YOUR OBJECTIVE — Once you reach the line containing "Hf 6.224 5.094 15.96" in the data below, restate each line word for word up to and including the one containing "Zr 3.873 0.033 2.806".

DATASET ENTRIES —
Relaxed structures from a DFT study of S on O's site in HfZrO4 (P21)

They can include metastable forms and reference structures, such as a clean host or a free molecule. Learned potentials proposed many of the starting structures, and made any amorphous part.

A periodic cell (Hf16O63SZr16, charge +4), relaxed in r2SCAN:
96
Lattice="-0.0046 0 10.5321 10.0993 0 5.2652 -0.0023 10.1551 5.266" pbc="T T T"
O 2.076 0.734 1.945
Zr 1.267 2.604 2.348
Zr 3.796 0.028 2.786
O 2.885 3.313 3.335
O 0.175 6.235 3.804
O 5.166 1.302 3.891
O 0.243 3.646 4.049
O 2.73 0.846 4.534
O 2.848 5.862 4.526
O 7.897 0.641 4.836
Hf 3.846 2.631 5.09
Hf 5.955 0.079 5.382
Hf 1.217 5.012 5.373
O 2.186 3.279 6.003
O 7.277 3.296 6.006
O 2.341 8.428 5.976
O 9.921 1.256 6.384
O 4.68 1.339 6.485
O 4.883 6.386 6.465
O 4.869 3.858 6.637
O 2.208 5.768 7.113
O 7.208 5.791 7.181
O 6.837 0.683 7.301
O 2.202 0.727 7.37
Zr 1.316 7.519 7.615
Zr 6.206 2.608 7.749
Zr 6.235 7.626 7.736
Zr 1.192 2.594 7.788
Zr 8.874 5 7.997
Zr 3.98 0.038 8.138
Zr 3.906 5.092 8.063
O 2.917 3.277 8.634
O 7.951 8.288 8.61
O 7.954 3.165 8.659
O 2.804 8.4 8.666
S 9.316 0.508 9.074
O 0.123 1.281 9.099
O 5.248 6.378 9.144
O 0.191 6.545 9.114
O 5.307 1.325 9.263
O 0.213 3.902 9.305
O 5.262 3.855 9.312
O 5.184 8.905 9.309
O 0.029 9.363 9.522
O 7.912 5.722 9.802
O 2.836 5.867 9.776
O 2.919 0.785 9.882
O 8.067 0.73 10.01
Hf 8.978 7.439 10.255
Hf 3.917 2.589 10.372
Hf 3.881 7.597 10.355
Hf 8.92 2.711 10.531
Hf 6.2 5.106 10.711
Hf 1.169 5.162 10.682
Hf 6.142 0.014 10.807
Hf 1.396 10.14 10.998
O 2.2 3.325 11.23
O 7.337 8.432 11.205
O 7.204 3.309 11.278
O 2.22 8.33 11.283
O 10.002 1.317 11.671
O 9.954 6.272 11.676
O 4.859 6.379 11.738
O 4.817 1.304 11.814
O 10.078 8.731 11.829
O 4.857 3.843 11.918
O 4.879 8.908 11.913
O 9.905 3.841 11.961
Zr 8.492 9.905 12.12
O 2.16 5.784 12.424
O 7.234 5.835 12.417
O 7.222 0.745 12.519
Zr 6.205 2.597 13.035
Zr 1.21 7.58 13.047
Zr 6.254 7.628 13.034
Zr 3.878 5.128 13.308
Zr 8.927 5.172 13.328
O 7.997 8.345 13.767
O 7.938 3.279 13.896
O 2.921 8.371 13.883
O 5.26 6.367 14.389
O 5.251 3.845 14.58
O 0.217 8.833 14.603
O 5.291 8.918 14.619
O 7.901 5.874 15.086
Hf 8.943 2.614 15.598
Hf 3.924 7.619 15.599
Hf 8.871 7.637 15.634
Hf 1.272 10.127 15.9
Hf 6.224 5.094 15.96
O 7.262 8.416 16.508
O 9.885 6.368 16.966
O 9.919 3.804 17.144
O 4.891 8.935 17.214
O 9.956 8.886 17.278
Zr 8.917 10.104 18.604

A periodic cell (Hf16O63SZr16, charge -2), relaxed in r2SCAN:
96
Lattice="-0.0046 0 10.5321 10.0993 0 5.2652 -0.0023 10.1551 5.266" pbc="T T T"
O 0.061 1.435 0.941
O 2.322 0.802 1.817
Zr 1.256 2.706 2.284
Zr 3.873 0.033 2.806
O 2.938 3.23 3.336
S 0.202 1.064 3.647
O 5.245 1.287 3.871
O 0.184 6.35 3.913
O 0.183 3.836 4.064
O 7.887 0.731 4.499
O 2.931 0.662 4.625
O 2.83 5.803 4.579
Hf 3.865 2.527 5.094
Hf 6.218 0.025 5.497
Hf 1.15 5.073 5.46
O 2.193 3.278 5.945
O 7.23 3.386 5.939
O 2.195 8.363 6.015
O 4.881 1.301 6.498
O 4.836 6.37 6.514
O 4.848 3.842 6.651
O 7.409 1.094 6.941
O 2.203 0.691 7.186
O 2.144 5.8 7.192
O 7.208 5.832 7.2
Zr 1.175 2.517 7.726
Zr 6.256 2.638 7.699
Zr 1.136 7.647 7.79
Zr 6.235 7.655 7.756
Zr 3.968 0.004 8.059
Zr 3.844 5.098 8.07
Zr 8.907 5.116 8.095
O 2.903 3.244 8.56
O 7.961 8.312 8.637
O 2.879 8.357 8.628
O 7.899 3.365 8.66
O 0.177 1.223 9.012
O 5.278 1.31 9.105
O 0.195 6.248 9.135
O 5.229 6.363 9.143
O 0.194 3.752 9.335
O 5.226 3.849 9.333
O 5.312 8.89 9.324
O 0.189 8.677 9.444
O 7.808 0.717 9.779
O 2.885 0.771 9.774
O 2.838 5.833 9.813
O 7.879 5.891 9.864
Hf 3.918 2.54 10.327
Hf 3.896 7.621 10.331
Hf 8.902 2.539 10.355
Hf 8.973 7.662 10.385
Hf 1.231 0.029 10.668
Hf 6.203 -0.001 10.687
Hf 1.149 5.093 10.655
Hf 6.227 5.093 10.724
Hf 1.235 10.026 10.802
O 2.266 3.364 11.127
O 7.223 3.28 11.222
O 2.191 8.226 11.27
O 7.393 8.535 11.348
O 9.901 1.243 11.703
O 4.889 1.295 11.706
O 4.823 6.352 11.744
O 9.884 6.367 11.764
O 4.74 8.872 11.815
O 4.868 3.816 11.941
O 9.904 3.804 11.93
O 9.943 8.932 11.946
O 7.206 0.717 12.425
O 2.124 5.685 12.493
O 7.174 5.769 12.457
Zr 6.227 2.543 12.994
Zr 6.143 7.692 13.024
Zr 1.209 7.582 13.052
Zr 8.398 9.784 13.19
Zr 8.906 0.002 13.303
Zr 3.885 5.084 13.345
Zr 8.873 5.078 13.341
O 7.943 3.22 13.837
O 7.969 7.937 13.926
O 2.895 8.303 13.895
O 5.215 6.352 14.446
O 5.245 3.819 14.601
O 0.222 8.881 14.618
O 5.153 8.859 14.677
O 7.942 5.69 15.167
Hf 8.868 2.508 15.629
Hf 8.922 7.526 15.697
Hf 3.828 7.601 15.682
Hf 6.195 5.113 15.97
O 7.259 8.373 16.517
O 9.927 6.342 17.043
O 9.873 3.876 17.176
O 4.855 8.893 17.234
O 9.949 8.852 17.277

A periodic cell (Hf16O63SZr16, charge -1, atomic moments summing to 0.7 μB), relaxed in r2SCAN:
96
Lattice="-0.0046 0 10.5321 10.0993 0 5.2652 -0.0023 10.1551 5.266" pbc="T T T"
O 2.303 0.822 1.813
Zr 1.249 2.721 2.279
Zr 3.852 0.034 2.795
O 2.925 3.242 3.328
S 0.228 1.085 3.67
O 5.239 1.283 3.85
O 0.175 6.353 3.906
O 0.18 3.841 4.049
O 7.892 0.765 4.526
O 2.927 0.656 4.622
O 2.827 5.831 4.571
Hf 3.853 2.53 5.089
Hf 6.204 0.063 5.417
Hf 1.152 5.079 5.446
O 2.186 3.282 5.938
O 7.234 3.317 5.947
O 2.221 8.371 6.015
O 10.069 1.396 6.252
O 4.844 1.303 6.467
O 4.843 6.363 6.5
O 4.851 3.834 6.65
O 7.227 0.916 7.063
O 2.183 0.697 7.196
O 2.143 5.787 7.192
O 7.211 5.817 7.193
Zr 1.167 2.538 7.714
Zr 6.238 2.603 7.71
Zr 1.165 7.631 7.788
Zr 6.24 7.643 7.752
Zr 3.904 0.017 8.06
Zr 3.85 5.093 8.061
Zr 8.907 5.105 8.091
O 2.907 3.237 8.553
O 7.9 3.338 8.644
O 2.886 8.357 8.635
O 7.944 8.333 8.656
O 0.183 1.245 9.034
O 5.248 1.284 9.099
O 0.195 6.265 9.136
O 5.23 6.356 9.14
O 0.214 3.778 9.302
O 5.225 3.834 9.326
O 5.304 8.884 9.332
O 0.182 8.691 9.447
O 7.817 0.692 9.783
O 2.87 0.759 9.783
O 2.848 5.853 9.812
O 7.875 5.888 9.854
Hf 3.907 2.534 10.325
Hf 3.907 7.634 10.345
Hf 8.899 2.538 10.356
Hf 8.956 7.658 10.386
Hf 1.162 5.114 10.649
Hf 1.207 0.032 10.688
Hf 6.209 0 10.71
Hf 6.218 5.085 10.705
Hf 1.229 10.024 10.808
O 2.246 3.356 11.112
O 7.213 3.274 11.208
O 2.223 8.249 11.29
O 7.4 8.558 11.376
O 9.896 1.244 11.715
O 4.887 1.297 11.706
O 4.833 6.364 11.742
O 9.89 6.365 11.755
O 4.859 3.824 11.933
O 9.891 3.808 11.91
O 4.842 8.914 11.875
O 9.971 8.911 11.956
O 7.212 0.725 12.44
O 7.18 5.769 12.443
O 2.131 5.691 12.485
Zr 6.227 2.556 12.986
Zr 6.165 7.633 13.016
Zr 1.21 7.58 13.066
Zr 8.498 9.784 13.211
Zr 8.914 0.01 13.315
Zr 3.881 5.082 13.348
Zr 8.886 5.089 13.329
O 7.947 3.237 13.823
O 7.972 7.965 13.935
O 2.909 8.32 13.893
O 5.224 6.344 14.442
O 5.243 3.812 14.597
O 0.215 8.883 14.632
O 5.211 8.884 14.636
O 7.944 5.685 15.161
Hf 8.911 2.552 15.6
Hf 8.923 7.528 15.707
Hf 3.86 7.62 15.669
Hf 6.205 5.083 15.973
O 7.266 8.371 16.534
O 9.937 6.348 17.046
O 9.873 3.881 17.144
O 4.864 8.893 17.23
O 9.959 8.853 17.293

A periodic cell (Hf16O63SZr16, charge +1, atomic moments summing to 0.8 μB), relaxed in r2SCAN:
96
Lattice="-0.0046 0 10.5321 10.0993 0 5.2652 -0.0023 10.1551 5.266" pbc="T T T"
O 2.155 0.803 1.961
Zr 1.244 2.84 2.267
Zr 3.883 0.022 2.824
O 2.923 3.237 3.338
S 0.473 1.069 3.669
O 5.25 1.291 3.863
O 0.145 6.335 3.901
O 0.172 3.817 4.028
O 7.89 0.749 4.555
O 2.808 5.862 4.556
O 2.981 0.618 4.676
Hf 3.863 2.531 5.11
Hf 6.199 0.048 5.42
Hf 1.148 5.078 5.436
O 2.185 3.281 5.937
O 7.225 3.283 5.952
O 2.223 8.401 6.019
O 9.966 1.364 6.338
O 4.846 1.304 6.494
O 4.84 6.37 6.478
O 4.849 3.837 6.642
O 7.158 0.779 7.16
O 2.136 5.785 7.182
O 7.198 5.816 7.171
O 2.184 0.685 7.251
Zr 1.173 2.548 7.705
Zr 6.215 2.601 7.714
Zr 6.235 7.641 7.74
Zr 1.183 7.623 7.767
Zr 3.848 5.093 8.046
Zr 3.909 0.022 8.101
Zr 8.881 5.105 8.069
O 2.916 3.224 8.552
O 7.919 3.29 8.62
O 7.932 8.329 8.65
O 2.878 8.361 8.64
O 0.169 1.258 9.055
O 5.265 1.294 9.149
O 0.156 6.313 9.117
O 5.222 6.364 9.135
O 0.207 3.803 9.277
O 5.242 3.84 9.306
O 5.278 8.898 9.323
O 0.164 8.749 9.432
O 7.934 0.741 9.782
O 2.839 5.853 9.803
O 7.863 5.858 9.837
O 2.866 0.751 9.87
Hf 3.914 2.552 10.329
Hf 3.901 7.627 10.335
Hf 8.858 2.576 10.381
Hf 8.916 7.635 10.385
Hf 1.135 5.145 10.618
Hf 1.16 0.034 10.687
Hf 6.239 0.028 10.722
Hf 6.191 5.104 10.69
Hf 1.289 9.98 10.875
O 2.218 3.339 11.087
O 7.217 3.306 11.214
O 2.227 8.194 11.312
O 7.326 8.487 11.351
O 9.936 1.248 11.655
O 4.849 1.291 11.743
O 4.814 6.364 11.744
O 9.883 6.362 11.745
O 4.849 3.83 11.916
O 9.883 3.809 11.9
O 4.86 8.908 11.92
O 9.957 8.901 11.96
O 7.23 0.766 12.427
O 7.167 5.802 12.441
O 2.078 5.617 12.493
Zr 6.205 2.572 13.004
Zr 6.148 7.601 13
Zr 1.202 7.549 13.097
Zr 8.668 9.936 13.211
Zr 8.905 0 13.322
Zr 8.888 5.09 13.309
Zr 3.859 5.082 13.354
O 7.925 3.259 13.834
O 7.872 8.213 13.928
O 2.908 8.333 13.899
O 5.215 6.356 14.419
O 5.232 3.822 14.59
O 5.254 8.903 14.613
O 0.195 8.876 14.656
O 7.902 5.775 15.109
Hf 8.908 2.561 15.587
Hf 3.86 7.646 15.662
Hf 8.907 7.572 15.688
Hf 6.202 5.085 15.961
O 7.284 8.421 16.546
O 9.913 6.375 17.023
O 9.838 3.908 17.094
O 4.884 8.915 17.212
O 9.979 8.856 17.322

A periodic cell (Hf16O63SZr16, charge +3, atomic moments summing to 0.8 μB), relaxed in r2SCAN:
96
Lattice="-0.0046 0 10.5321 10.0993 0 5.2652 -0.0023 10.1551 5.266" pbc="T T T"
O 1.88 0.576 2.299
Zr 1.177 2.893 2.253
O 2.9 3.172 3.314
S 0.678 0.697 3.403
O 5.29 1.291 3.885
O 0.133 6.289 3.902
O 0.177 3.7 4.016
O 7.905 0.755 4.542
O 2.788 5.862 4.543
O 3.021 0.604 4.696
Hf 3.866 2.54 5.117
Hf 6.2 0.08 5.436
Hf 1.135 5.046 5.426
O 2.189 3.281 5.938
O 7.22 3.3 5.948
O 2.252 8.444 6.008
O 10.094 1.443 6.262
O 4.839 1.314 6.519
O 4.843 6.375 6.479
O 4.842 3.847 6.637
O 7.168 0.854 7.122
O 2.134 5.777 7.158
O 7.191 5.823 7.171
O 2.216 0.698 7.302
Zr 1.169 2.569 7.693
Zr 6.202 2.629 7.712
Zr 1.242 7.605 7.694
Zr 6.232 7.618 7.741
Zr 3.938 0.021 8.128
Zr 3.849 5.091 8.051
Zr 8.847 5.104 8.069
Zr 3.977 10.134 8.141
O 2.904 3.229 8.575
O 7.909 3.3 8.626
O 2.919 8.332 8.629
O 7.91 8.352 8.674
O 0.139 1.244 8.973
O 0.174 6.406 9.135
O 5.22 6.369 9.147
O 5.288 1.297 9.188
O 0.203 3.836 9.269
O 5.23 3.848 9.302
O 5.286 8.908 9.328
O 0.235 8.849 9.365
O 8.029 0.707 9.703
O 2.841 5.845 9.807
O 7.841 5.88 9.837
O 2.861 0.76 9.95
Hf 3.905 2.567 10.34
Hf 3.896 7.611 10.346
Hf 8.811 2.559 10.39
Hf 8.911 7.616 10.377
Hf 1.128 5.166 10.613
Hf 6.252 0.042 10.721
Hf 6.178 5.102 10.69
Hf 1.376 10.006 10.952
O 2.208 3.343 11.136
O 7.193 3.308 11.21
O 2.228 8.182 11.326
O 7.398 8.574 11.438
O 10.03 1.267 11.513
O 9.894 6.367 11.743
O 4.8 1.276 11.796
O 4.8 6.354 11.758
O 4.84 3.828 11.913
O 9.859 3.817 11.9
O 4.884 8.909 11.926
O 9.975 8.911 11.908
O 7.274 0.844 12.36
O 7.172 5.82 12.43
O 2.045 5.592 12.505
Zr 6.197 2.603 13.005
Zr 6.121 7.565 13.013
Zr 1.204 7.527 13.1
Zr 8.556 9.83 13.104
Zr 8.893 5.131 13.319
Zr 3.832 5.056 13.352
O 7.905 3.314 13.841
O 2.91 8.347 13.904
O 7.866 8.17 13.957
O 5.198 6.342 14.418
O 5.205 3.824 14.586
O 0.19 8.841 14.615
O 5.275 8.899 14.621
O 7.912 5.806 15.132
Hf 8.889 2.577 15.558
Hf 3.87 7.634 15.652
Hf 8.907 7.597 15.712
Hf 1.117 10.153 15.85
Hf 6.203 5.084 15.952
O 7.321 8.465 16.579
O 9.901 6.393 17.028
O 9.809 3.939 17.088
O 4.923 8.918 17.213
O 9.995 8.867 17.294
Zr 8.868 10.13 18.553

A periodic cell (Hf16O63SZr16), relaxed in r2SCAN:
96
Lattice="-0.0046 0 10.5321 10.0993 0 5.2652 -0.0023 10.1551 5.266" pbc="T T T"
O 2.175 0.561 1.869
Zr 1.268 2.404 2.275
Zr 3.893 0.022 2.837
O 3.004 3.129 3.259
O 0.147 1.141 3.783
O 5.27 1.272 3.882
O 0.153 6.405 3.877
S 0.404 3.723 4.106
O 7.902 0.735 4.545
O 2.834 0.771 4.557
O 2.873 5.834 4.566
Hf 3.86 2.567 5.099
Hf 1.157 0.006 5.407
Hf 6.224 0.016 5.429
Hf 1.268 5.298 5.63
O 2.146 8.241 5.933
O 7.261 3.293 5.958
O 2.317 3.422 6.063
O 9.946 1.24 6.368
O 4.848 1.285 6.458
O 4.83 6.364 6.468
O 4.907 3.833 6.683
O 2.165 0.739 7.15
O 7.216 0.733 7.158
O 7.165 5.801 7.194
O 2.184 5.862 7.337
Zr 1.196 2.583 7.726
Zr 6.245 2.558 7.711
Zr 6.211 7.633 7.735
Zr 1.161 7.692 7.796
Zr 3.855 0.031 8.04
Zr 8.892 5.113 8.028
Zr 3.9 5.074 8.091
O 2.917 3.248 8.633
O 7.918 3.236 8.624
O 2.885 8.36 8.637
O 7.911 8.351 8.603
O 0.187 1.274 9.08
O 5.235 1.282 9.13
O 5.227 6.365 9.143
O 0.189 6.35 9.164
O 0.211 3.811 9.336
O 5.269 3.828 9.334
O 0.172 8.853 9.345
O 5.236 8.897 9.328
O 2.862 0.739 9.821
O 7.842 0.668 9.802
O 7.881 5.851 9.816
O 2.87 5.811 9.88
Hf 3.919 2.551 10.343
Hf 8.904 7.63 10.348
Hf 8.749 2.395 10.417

* * *

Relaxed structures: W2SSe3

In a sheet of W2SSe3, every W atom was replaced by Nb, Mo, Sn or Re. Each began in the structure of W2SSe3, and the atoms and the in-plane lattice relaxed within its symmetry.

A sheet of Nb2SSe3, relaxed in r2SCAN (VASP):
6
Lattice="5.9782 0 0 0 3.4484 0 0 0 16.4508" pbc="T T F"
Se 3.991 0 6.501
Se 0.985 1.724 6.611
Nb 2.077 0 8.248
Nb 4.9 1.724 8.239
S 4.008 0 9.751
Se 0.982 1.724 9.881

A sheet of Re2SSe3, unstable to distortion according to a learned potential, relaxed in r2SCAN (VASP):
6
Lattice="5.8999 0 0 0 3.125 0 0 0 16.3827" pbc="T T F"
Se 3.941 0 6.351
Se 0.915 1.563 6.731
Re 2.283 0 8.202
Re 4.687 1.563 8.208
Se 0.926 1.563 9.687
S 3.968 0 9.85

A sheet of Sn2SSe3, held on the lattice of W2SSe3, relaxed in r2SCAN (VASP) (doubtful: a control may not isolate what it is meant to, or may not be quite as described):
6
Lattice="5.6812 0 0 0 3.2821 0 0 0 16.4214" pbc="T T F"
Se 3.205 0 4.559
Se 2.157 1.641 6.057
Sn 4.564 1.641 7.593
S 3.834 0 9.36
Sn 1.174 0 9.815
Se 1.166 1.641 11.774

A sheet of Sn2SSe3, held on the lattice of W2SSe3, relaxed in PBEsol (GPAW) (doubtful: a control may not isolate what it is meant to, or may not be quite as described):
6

ANSWER AREA —
Hf 6.224 5.094 15.96
O 7.262 8.416 16.508
O 9.885 6.368 16.966
O 9.919 3.804 17.144
O 4.891 8.935 17.214
O 9.956 8.886 17.278
Zr 8.917 10.104 18.604

A periodic cell (Hf16O63SZr16, charge -2), relaxed in r2SCAN:
96
Lattice="-0.0046 0 10.5321 10.0993 0 5.2652 -0.0023 10.1551 5.266" pbc="T T T"
O 0.061 1.435 0.941
O 2.322 0.802 1.817
Zr 1.256 2.706 2.284
Zr 3.873 0.033 2.806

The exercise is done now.